> Document segment:
Implementing Flink batch data connector

Apache Flink has a versatile set of connectors for externals data sources. It can read and write data from databases, local and distributed file systems. However, sometimes what Flink provides is not enough, and we need to read some uncommon data format.

In this article, I will show you how to implement a custom connector for reading a dataset in Flink.

Data format

Before we start writing code let’s take a look at what we are going to read. As an example, I selected Twitter social graph from Stanford Network Analysis Project. The format is pretty straightforward and describes “follows” relationships between Twitter users. If we unpack the archive from the Standford website with the social graph, we will find a number of files with the .edges extension. Every file has a long list of followers list like this:

$ cat 100318079.edges
214328887 34428380
17116707 28465635
380580781 18996905
221036078 153460275
107830991 17868918
151338729 222261763

Every line in these files represents a “follows” relationship. The first number is a follower’s Twitter user id and the second value is a user who is followed on Twitter.

> Work required:
From the article on implementing a Flink batch data connector, list the first number on each line of output shown under the command "$ cat 100318079.edges", in order.

> Raw data:
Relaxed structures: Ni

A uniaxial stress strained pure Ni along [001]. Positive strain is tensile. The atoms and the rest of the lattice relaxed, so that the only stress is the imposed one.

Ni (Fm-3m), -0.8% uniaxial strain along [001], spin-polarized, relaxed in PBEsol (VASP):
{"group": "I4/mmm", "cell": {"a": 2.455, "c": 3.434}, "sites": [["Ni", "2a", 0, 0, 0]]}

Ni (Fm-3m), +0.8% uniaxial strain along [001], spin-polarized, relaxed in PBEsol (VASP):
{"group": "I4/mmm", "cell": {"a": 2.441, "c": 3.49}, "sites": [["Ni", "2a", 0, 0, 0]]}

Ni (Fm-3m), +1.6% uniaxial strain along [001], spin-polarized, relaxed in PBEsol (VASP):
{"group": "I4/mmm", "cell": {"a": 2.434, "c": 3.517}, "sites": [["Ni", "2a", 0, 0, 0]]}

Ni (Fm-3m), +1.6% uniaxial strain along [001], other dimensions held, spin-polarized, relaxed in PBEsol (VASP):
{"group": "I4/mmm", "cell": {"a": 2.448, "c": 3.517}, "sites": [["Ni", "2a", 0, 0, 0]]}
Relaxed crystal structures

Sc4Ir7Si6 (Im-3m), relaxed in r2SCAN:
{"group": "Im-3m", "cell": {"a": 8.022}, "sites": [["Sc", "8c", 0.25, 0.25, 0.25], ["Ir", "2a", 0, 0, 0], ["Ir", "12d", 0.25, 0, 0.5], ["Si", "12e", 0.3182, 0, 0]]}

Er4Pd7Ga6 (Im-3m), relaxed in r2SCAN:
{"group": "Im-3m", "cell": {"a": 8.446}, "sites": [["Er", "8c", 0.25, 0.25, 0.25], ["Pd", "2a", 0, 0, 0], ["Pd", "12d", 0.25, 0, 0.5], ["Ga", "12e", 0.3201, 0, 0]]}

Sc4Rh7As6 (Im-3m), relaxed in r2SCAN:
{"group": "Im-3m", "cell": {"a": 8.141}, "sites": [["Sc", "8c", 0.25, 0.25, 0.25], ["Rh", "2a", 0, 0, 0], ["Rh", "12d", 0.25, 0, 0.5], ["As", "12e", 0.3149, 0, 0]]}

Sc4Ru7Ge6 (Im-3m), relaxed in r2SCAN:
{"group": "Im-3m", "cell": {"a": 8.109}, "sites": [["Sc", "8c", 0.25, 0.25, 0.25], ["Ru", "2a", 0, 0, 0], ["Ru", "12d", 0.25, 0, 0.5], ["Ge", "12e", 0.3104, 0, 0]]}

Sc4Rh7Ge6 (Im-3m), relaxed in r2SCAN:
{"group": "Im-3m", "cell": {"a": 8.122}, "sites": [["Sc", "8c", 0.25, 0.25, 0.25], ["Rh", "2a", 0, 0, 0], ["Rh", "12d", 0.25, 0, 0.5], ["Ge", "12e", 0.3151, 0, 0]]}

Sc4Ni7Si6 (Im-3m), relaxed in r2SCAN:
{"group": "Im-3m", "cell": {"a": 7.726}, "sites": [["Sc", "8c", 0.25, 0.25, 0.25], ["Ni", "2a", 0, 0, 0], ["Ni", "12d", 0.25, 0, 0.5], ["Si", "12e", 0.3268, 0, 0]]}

==

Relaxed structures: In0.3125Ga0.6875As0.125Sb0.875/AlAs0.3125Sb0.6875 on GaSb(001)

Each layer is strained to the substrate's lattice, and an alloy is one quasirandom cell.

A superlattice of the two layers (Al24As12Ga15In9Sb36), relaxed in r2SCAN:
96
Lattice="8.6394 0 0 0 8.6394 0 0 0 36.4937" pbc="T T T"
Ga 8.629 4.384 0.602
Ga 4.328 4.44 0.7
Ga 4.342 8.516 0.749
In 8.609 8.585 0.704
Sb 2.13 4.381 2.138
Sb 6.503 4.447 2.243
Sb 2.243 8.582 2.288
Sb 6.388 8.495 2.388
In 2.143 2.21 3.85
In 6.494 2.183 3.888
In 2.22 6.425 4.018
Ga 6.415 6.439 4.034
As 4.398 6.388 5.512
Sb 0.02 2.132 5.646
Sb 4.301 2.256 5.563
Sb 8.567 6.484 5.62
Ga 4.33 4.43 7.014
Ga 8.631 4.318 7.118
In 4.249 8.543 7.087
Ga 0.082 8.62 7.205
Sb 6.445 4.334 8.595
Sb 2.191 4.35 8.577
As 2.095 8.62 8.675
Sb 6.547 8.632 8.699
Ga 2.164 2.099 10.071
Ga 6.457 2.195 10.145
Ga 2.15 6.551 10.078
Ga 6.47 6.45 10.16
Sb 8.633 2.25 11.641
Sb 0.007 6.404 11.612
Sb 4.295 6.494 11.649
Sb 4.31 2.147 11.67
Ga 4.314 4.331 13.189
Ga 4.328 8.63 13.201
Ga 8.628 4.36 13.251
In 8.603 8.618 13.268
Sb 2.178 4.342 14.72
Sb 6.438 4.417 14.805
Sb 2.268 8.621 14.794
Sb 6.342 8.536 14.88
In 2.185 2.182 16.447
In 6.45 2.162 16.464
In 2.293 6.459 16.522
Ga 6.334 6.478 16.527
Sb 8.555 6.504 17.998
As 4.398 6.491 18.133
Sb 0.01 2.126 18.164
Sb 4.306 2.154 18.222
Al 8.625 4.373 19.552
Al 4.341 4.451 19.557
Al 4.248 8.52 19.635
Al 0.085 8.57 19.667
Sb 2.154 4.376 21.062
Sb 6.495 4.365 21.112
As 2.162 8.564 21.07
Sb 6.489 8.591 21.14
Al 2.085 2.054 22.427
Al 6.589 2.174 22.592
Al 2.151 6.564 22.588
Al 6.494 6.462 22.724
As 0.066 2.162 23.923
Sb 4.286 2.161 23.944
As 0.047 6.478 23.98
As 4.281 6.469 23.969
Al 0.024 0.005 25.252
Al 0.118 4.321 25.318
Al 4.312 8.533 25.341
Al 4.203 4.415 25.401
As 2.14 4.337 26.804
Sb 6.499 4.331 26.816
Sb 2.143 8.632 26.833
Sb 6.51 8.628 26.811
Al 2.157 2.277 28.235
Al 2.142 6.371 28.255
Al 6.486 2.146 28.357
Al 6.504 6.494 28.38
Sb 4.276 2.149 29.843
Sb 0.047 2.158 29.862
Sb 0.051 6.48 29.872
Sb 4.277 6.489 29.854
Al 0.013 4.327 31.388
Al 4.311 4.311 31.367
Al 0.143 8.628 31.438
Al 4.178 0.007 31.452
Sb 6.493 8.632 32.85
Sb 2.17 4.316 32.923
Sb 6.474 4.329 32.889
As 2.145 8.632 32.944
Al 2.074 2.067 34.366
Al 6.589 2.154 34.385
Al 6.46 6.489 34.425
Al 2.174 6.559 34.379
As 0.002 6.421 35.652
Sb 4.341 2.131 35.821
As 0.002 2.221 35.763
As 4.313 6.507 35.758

> Exercise answer:
- 214328887
- 17116707
- 380580781
- 221036078
- 107830991
- 151338729